An interesting thing happened yesterday in American politics.  Mitt Romney, a former governor of Massachusetts, beat Rick Santorum, a former senator from Pennsylvania, by just eight votes in the Iowa caucuses.  But the really interesting thing was how the people who tried to forecast the result fared.

As Iowans began heading to their caucus sites, the Twittersphere lit up with predictions.  Two denizens of the New York Times’s website, Nate Silver and Justin Wolfers, made a bet on the outcome.  Wolfers, a professor of economics at the University of Pennsylvania (and a friend of mine from graduate school), backed Romney, who was favored on  The Intrade website allows political prognosticators to place bets by buying derivatives that can be redeemed for $10 if their predictions are correct; Romney was trading around $5 and up yesterday. Silver, a blogger who made his name with baseball statistics and a spot-on prediction of the 2008 presidential election, chose Santorum using a statistical model that suggested he had “momentum” coming into Iowa.

I don’t know whether Silver used momentum, which he defines as “the trajectory of each candidate’s polling”, to make his 2008 predictions, but I think it leaves him open to major-league errors.  To understand why, think about what momentum means in the physical world.  If I ask you whether a baseball traveling through the air at 90 miles per hour is likely to stop in the next second, you’ll probably say no – its momentum will carry it forward.  But what happens if the baseball hits a brick wall?  You wouldn’t even know the brick wall was there unless you took into account all the information that might logically affect the path of the ball, not just the ball’s behavior in the past.  In other words, if you base your predictions on extrapolation, you may be ignoring important facts that can affect the future.  The same can happen in politics, economics, and any number of other fields.

As long as there are no brick walls, Silver’s models may work just fine.  But I’m worried that his models are based too much on the numbers he’s already seen and not enough on the underlying processes that will determine political outcomes.  The Intrade market isn’t constrained the way his models are, because investors can take into account every bit of information that may affect an election.  No mathematical model can do that.

Reliance on models to assess risk was one of the things that brought Wall Street to its knees a few years ago.  People could see that the big banks were taking on unhealthy amounts of debt, but the banks kept trading as long as their risk models didn’t raise any red flags.  The problem was that the models didn’t even account for the kinds of events that would unfold as subprime mortgages went sour.

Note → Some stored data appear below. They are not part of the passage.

{"compound": "U2CuP3S", "space_group": "P4/nmm", "method": "r²SCAN", "formation energy [eV per atom]": -1.09}
{"compound": "B1 Cr2 P1 S6", "space_group": "P21/m, monoclinic", "method": "PBE", "formation energy [eV per atom]": -0.60}
{"compound": "H3 In1 O3", "space_group": "Cc, monoclinic", "method": "r2SCAN+rVV10", "formation energy [eV per atom]": -1.40, "observed": "H3 In1 O3 (Im-3): formation enthalpy -895 kJ/mol, or -1.33 eV/atom (298 K)"}
{"compound": "Ag2 Rb1 S4 V1", "space_group": "P-42m, tetragonal", "method": "PBE", "formation energy [eV per atom]": -0.68}
{"compound": "ordered CuSe0.5S1.5", "space_group": "P21, monoclinic", "method": "r2SCAN+rVV10", "formation energy [eV per atom]": -0.18}
{"compound": "Lu2FeS4", "space_group": "I41/amd", "method": "r²SCAN", "formation energy [eV per atom]": -1.77}
{"compound": "Ba2 Ni3 O9 Sr2", "space_group": "C2, monoclinic", "method": "r²SCAN", "formation energy [eV per atom]": -2.08}
{"compound": "Ca1 H4 Na2", "space_group": "Cmmm, orthorhombic", "method": "r²SCAN", "formation energy [eV per atom]": -0.33}
{"compound": "Ba3CaAu2Bi2", "space_group": "Pn-3m", "system": "no spin", "method": "r2SCAN+rVV10", "formation energy [eV per atom]": -0.95}
{"compound": "As2 Ge1 K2", "space_group": "Ibam, orthorhombic", "method": "r2SCAN+rVV10", "formation energy [eV per atom]": -0.51}
{"compound": "Al1 Cs1 Te3", "space_group": "P21/c, monoclinic", "method": "r2SCAN+rVV10", "formation energy [eV per atom]": -0.79}
{"compound": "Hg1 Se1", "space_group": "Cmcm, orthorhombic", "method": "optB86b-vdW", "formation energy [eV per atom]": -0.09, "observed": "Hg1 Se1 (F-43m): formation enthalpy -10.4 kcal/mol (298 K)"}
{"compound": "C1 Fe1 Li2", "space_group": "P6/mmm, hexagonal", "system": "nonmagnetic calculation", "method": "r²SCAN", "formation energy [eV per atom]": 0.52}
{"compound": "KCaP3O9", "space_group": "P-6c2", "method": "r²SCAN", "formation energy [eV per atom]": -2.63}
{"compound": "Ga2 Mg1 Ni1", "space_group": "Cmcm, orthorhombic", "method": "r²SCAN", "formation energy [eV per atom]": -0.34}
{"compound": "karrooite (MgTi2O5)", "method": "r2SCAN+U", "formation energy [eV per atom]": -3.27, "observed": "formation enthalpy -2509.3 kJ/mol (298 K, solution calorimetry)"}
{"compound": "Cr1 F6 Ni1", "space_group": "I4/m, tetragonal", "method": "HSE06", "formation energy [eV per atom]": -2.55}
{"compound": "P2 S8 Sr3", "space_group": "P-3, trigonal", "method": "r²SCAN", "formation energy [eV per atom]": -1.37}
{"compound": "Ca3La2Pb3", "space_group": "P63/mcm", "method": "r2SCAN+rVV10", "formation energy [eV per atom]": -0.74}
{"compound": "Ba4 Mo13 N7 O14", "space_group": "R-3m, rhombohedral", "method": "r²SCAN", "formation energy [eV per atom]": -1.72}
{"compound": "Co2 Li1 Mn3 O8", "space_group": "C2/m, monoclinic", "method": "r²SCAN", "formation energy [eV per atom]": -1.88}
{"compound": "Cd2AuGaO4", "space_group": "P-3m1", "method": "PBE", "formation energy [eV per atom]": -0.90}
{"compound": "Fe3 Li3 Mn1 O8", "space_group": "R-3m, rhombohedral", "method": "r2SCAN+U", "formation energy [eV per atom]": -1.92}
{"compound": "I6 Os1 Pb2", "space_group": "P21/c, monoclinic", "method": "r2SCAN+rVV10", "formation energy [eV per atom]": -0.34}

When I make forecasts (as I did in my book Outrageous Fortunes, whose paperback edition is out this week!), I try to look deep below the streams of numbers to see the tectonic plates that are shifting under the surfaces of the world’s economies.  Then I use logic to predict how those forces will collide.  I still use models to help identify these forces, but I’m convinced that depending on them completely is a recipe for failure.  The world is changing every minute, and there’s no model that can keep up.